Here's a patch for that. If the input is mostly ascii, I'd expect that
part of the flame graph to shrink by 40-50% and give a small boost
overall.

-- 
John Naylor
EDB: http://www.enterprisedb.com
 src/common/wchar.c                       | 18 ++++--------
 src/include/mb/pg_wchar.h                | 50 ++++++++++++++++++++++++++++++--
 src/test/regress/expected/conversion.out |  3 +-
 src/test/regress/sql/conversion.sql      |  3 +-
 4 files changed, 58 insertions(+), 16 deletions(-)

diff --git a/src/common/wchar.c b/src/common/wchar.c
index 1e6e198bf2..a305e0e66b 100644
--- a/src/common/wchar.c
+++ b/src/common/wchar.c
@@ -1918,26 +1918,20 @@ pg_utf8_verifystr(const unsigned char *s, int len)
 	const int	orig_len = len;
 	uint32		state = BGN;
 
-/*
- * Sixteen seems to give the best balance of performance across different
- * byte distributions.
- */
-#define STRIDE_LENGTH 16
-
-	if (len >= STRIDE_LENGTH)
+	if (len >= ASCII_CHECK_LEN)
 	{
-		while (len >= STRIDE_LENGTH)
+		while (len >= ASCII_CHECK_LEN)
 		{
 			/*
 			 * If the chunk is all ASCII, we can skip the full UTF-8 check,
 			 * but we must first check for a non-END state, which means the
 			 * previous chunk ended in the middle of a multibyte sequence.
 			 */
-			if (state != END || !is_valid_ascii(s, STRIDE_LENGTH))
-				utf8_advance(s, &state, STRIDE_LENGTH);
+			if (state != END || !is_valid_ascii(s, ASCII_CHECK_LEN))

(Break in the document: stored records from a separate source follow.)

Crystal & Space group & Method & Shortest As–O bond length [angstrom] & Shortest Sc–O bond length [angstrom] & Shortest Ca–O bond length [angstrom] \\
\hline
CaScO(AsO$_{4}$) & C2/c & r2SCAN meta-GGA & 1.69 & 1.97 & 2.17 \\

DFT results

AlInSe3, sheet | hybrid DFT (HSE06) (remark: doubtful) | E_vac − E_VBM: 6.75 eV
HfZrTaS6 [P312], sheet, 2 layers | rev-vdW-DF2 | DOS within ~0.2 eV of EF: 0.419 states/eV per atom
AsCsF4(100) slab [C2], t_film = 15.2 Å | HSEsol+SOC | E_vac − E_VBM: 7.73 eV
Ba3Hf2O9Zr [P-3m1] | hybrid DFT (HSE06) | calculated widest gap in the density of states around EF: 4.981 eV | calculated E_LUMO − E_HOMO: 4.981 eV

First-principles data

crystal & case & theory & remark & result \\
\hline
rutile TiO$_2$ with 2 Al_Ti and 1 V_O per 16-f.u. cell & lowest arrangement found, (100) film clamped to the lattice of RuO2, space group P1 & r2SCAN+rVV10 & not checked against measurements; the rutile cell can't hold a distortion that may lower it & average Al bond length 1.918 angstrom; d$_{min}$ of Al bonds 1.879 angstrom; effective number of neighbours coordinating aluminum 5.9; maximum atomic displacement of Al relative to its ideal position 0.07 angstrom; average Ti bond length 1.937 angstrom; d$_{min}$ of Ti bonds 1.754 angstrom \\
gas-phase fragmentation of the SbOF$_2$⁻ anion to F⁻ and neutral SbOF & - & ωB97M-V//ωB97X-D3(BJ) & not checked against measurements & dissociation energy at 0 K 3.55 eV \\
lone Na adatom on a suspended 1H-MoS$_2$ sheet, one layer thick, where the three S columns around one ring are vacant & where it lands & r2SCAN+rVV10 & - & net Bader charge of Na 0.88 e; Hirshfeld magnetic moment of Na 0.00 μ_B; net magnetic moment (spin) 1 μ_B; r$_{min}$(Na–Mo) 3.19 angstrom \\
gaseous AuBr3 & name: gold tribromide & ωB97X-D3(BJ) & - & smallest gold–bromine internuclear separation (central atom to ligand) 2.346 angstrom; max. central atom-ligand distance d(Au-Br) 2.366 angstrom; smallest angle subtended at gold by two bonded bromine atoms 95 °; maximum bond angle θ(Br-Au-Br) 170 ° \\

+				utf8_advance(s, &state, ASCII_CHECK_LEN);
 
-			s += STRIDE_LENGTH;
-			len -= STRIDE_LENGTH;
+			s += ASCII_CHECK_LEN;
+			len -= ASCII_CHECK_LEN;
 		}
 
 		/* The error state persists, so we only need to check for it here. */
diff --git a/src/include/mb/pg_wchar.h b/src/include/mb/pg_wchar.h
index 31f5b393da..ca238c212b 100644
--- a/src/include/mb/pg_wchar.h
+++ b/src/include/mb/pg_wchar.h
@@ -700,19 +700,64 @@ extern WCHAR *pgwin32_message_to_UTF16(const char *str, int len, int *utf16len);
 #endif
 
 
+/*
+ * Note: We piggy-back on the check for SSE 4.2 intrinsics but only need SSE2 at runtime.

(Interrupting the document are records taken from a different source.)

First-principles data

Calculations on rhombohedral Mg₂In₂S₅ [R3m, No. 160] with hybrid DFT (HSE06) yield a calculated band gap of 1.89 eV.
Calculations on orthorhombic Mg₃IrAg [Cmcm, No. 63] with DFT (r2SCAN) yield a width of hyperbolic range of 0.00 eV and a mean interband ε2 from 800 to 2500 nm of 42.
Calculations on tetragonal Ni₂CuAl [I4/mmm, No. 139] with DFT (r2SCAN) yield a colour CIELAB (L*) of 80, a colour CIELAB (a*) of 2, a colour CIELAB (b*) of 5 and a colour CIELAB (C*) of 6.
Calculations on rhombohedral GaTi₃VSe₈ [R3m, No. 160] with r2SCAN + SOC yield an orbital moments (spins along c, Ti) of 0.002 μB, an orbital moments (spins along c, V) of -0.013 μB, an orbital moments (spins along a, Ti) of -0.003 μB and an orbital moments (spins along a, V) of -0.018 μB.
Calculations on rhombohedral V₂RhC [R-3m, No. 166] with DFT (r2SCAN) yield a mean Bader charge (V) of 1.32 e, a mean Bader charge (Rh) of -0.88 e and a mean Bader charge (C) of -1.76 e.
Calculations on tetragonal AgTaO₃ [P4/mbm, No. 127] with DFT (r2SCAN) yield a hole mass (in the ab plane) of 1.5 m_e and a hole mass (along c) of 0.96 m_e.
Calculations on tetragonal Ba₂CuGa₇ [P-4m2, No. 115] with DFT (r2SCAN) yield a states at the Fermi level per eV per atom of its element (Ba 5d) of 0.30, a states at the Fermi level per eV per atom of its element (Cu 3d) of 0.11, a states at the Fermi level per eV per atom of its element (Ga 4s) of 0.030 and a states at the Fermi level per eV per atom of its element (Ga 4p) of 0.24.
Calculations on Sr(O2)Br2 [C2/m] with r2SCAN+rVV10 shifted to the HSE06 gap yield a refractive index at 589 nm (at 23° from c) of 1.56, a refractive index at 589 nm (along b) of 1.60 and a refractive index at 589 nm (at 14° from a) of 1.66.
With DFT (r2SCAN), we obtain for rhombohedral Rb₈In₁₁ [R-3c, No. 167] a magnetisation of 0.012 T and a spin polarisation at Fermi level of 31 %.
With DFT (r2SCAN), we obtain for monoclinic ThTi₂O₆ [C2/c, No. 15] a bulk over shear modulus of 2.39, a longitudinal sound speed of 6.52 km/s, a transverse sound speed of 3.38 km/s, a mean sound speed of 3.78 km/s, a Debye temperature of 489 K and a minimum lattice thermal conductivity of 1.4 W/(m K).
With r2SCAN+rVV10, we obtain for monoclinic Co₃IrSe₈ [C2/m, No. 12] an electrons per atom (filled shells, Co 3d) of 7.7, a band centre from the Fermi level (filled shells, Co 3d) of -1.63 eV, an electrons per atom (filled shells, Ir 5d) of 7.6, a band centre from the Fermi level (filled shells, Ir 5d) of -2.98 eV, an electrons per atom (filled shells, Se 4p) of 4.3 and a band centre from the Fermi level (filled shells, Se 4p) of -3.49 eV.
Calculations on TlCa2PuCl8 [P2/m] with r2SCAN+U yield a magnetisation of 0.16 T.
With DFT (r2SCAN), we obtain for tetragonal Nb₂MoRu [P4/mmm, No. 123] a unscreened plasma energy of free electrons of 5.36 eV, a least unscreened plasma energy over polarisations of 5.22 eV, a lowest plasmon of 10.81 eV, a plasmonic quality −ε1/ε2 at 633 nm of 0.18, a sunlight absorbed by an opaque piece of 35 % and a daylight through a 10 nm film of 11 %.
Calculations on CsRb3Au4 [R-3m] with r2SCAN shifted to the HSE06 gap yield a calculated onset above band gap of 1.28 eV, an onset of direct absorption at 10 per μm of 2.17 eV, a direct absorption at 589 nm of 7.2 per μm and an efficiency of an ideal solar cell 0.5 μm thick by direct absorption of 4.3 %.
With DFT (r2SCAN), we obtain for tetragonal Ca₂Ni₄RhSb₃ [P-4m2, No. 115] a formation energy of -0.48 eV per atom.
With r2SCAN+rVV10, we obtain for rhombohedral Cs₂Rb₂ZnBi₂ [R-3m, No. 166] a nearest neighbours (Zn–Bi) of 2.54 Å, a nearest neighbours (Rb–Zn) of 3.85 Å and a nearest neighbours (Cs–Bi) of 3.88 Å.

+ * That's supported by all x86-64 hardware, so we don't need an indirect function call.
+ * WIP: put this somewhere useful
+ */
+#if (defined (__x86_64__) || defined(_M_AMD64)) && (defined(USE_SSE42_CRC32C) || defined(USE_SSE42_CRC32C_WITH_RUNTIME_CHECK))
+#include <nmmintrin.h>
+#define USE_SSE2
+#endif
+
 /*
  * Verify a chunk of bytes for valid ASCII.
  *
  * Returns false if the input contains any zero bytes or bytes with the
- * high-bit set. Input len must be a multiple of 8.

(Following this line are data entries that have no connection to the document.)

Calculated properties

With LDA, we obtain for Cu2AlGaO4 in #44 (+1% biaxial strain in the (001) plane) a computed band gap Eg of 1.3 eV. In experiments on unstrained CuAl0.5Ga0.5O2 (alloy, R-3m), the band gap is 2.84 eV (optical absorption).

Computed values

Compound  Case  Theory  Remark  Phononic thermal conductivity kph at 200 K [W/(m K)]  Phononic thermal conductivity kph at 400 K [W/(m K)]  Phononic thermal conductivity kph at 600 K [W/(m K)]
4H-SiC  Na_{Si}, 4H, Si(k) site, neutral charge state, 3 unpaired electrons, defect concentration 1×10²⁰ cm⁻³, directionally averaged  HSE06 (partly with r2SCAN force constants) + T-matrix and Boltzmann transport  the same calculation in r2SCAN missed its lab check; leaves out scattering by the defect's spin or reorientation; the change in the bonds probably reaches beyond the atoms calculated; from a small supercell, whose images affect the defect strongly  294  137  95.0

Task: estimate the DFT-r2SCAN result for Nb<sub>4</sub>N<sub>5</sub> (I4/m) (biaxially strained by +1.6% in the (001) plane).
Answer: N(E) within ~0.2 eV of E<sub>F</sub> 0.238 states/eV per atom, E<sub>strained</sub> − E<sub>unstrained</sub> 10.05 meV/atom and mean biaxial stress (tension positive) 8.421 GPa

Q: What does r²SCAN+rVV10 give for Ru3Ga (Fm-3m) (on the lattice of Fe3Ga)?
A: The N(E) within ~0.2 eV of E<sub>F</sub> is 1.099 states/eV per atom and the average v<sub>F</sub> is 2.208 10⁵ m/s.

Q: What does LDA (VWN) give for GaZn<sub>2</sub>Ge (R3m)?
A: The N(E) within ~0.2 eV of E<sub>F</sub> is 0.372 states/eV per atom and the average v<sub>F</sub> is 11.11 10⁵ m/s.

Q: What does DFT-r2SCAN give for MgHg3S2Se2 (R3m)?
A: The N(E) within ~0.2 eV of E<sub>F</sub> is 0.384 states/eV per atom.

Q: What does DFT-r2SCAN give for BaSr<sub>2</sub>In (I4/mmm)?
A: The N(E) within ~0.2 eV of E<sub>F</sub> is 0.817 states/eV per atom.

Q: What does PBEsol+SOC give for L12 Pt3Ag (Pm-3m) (+2.4% biaxial strain in the (001) plane, other dimensions held)?
A: The N(E) within ~0.2 eV of E<sub>F</sub> is 1.075 states/eV per atom and the average v<sub>F</sub> is 3.316 10⁵ m/s.

Task: estimate the DFT-HSE06 result for Hf2VAu (P4/mmm) (on the lattice of Ti2VAu).
Answer: N(E) within ~0.2 eV of E<sub>F</sub> 0.683 states/eV per atom and average v<sub>F</sub> 5.087 10⁵ m/s

Q: What does DFT (LDA) give for Fe<sub>2</sub>CrCSn (P4/mmm) (+3% axial strain in the [001] direction)?
A: The N(E) within ~0.2 eV of E<sub>F</sub> is 0.857 states/eV per atom, the spin polarization P close to the Fermi level is -44.86 % and the largest single-site spin moment (m<sub>max</sub>) is 1.949 Bohr magnetons.

Task: estimate the HSE12s result for ordered W<sub>1.5</sub>Mo<sub>0.5</sub>Ru (P4/mmm) (with the lattice vectors of Nb<sub>3</sub>MoRu<sub>2</sub>).
Answer: N(E) within ~0.2 eV of E<sub>F</sub> 0.899 states/eV per atom

Q: What does DFT-r2SCAN give for Zr<sub>3</sub>TaC (Pm-3m) (with the lattice vectors of Ti<sub>3</sub>TaC)?
A: The N(E) within ~0.2 eV of E<sub>F</sub> is 0.646 states/eV per atom.

Task: estimate the vdW-DF2 result for MgY<sub>2</sub>ScN (P4/mmm).
Answer: N(E) within ~0.2 eV of E<sub>F</sub> 0.701 states/eV per atom

Task: estimate the DFT-PBEsol result for IrCu<sub>3</sub> (P-6m2).
Answer: N(E) within ~0.2 eV of E<sub>F</sub> 0.646 states/eV per atom, G<sub>VRH</sub> 78.42 GPa, Young's modulus E in the Hill approximation 209.5 GPa, elastic tensor component C<sub>11</sub> 361.2 GPa, elastic tensor component C<sub>12</sub> 184.9 GPa and elastic tensor component C<sub>13</sub> 125.6 GPa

Computed values

## Cs2Rb2PtO4 [C2/m, No. 12]
r2SCAN results
hole mass (along a): 5.0 m_e
hole mass (along b): 9.1 m_e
Computed values

Calculations on a (101)-oriented surface of Zr$_2$La$_2$O$_5$Te$_2$ (I4/mmm) (8.1 Å slab) with r²SCAN+D3(BJ)-ATM yield a surface energy σ of 0.86 J m⁻².
With SOGGA, we obtain for La2Ni3PtGe4 (C222) a density of states within about 0.4 eV of the Fermi energy of 0.622 states/eV per atom.
Calculations on Al$_3$PtCo$_2$ (P2/m) with vdW-DF2 yield a density of states within about 0.4 eV of the Fermi energy of 0.466 states/eV per atom.
Calculations on Zr2PdNiCu2In2 (P-4m2) with DFT (PBEsol) yield a density of states within about 0.4 eV of the Fermi energy of 0.439 states/eV per atom.
Calculations on the (100) surface of In3P2As (Pmn21) (6.3 Å film) with r²SCAN+D4+SOC yield a CBM depth below vacuum of 4.46 eV.
Calculations on a neutral Ge vacancy (next to 5 Mo and 5 W) in W5Mo5Ge6 (P1) (32-atom cell, from the pure elements) with DFT-LDA (remark: doubtful: it includes the strain energy of another functional's geometry) yield an E$_{form}$ of 2.33 eV.
With HSE06 hybrid DFT, we obtain for a (10$\bar{1}$0)-oriented surface of Ga$_2$CuTi$_6$ (P$\bar{6}$2m) (6.3 Å slab) an electron work function of 4.08 eV.
Calculations on Au3Ag (P63/mmc) with r²SCAN+rVV10 yield a density of states within about 0.2 eV of the Fermi energy of 0.307 states/eV per atom.
Calculations on a v$_{\mathrm{Al}}$[0] center (site 1 of 2) in Al$_4$CuTi$_5$ (P4/mmm) (vs. pure elements, 40 atoms/cell) with DFT (PBEsol) yield an E$_{form}$ of 2.93 eV.
With HSEsol, we obtain for a (101)-oriented surface of Sc$_4$Y$_5$Mg (P4/mmm) (10.2 Å slab) (remark: doubtful: it includes the strain energy of another functional's geometry) a surface energy σ of 1.13 J m⁻².
With r2SCAN meta-GGA, we obtain for a v$_{\mathrm{Li}}$[0] center in CaLi$_2$Ge (Fm$\bar{3}$m) (vs. pure elements, 64 atoms/cell) (remark: doubtful) an E$_{form}$ of -0.31 eV.
With DFT-LDA, we obtain for a (100)-oriented surface of AlNiCo$_2$ (I$\bar{4}$m2) (5.4 Å slab) an electron work function of 5.03 eV.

+ * high-bit set. Input len must be a multiple of the chunk size (8 or 16).
  */
 static inline bool
 is_valid_ascii(const unsigned char *s, int len)
 {
+#ifdef USE_SSE2
+	__m128i     chunk,
+				error_cum = _mm_setzero_si128(),
+				zeros;
+
+/*
+ * With two chunks, gcc can unroll the loop, so provide a convenience macro for
+ * callers. Even if the compiler can unroll a longer loop, it's not worth it
+ * because callers might have to use a byte-wise algorithm if we return false.
+ */
+#define ASCII_CHECK_LEN (2 * sizeof(__m128i))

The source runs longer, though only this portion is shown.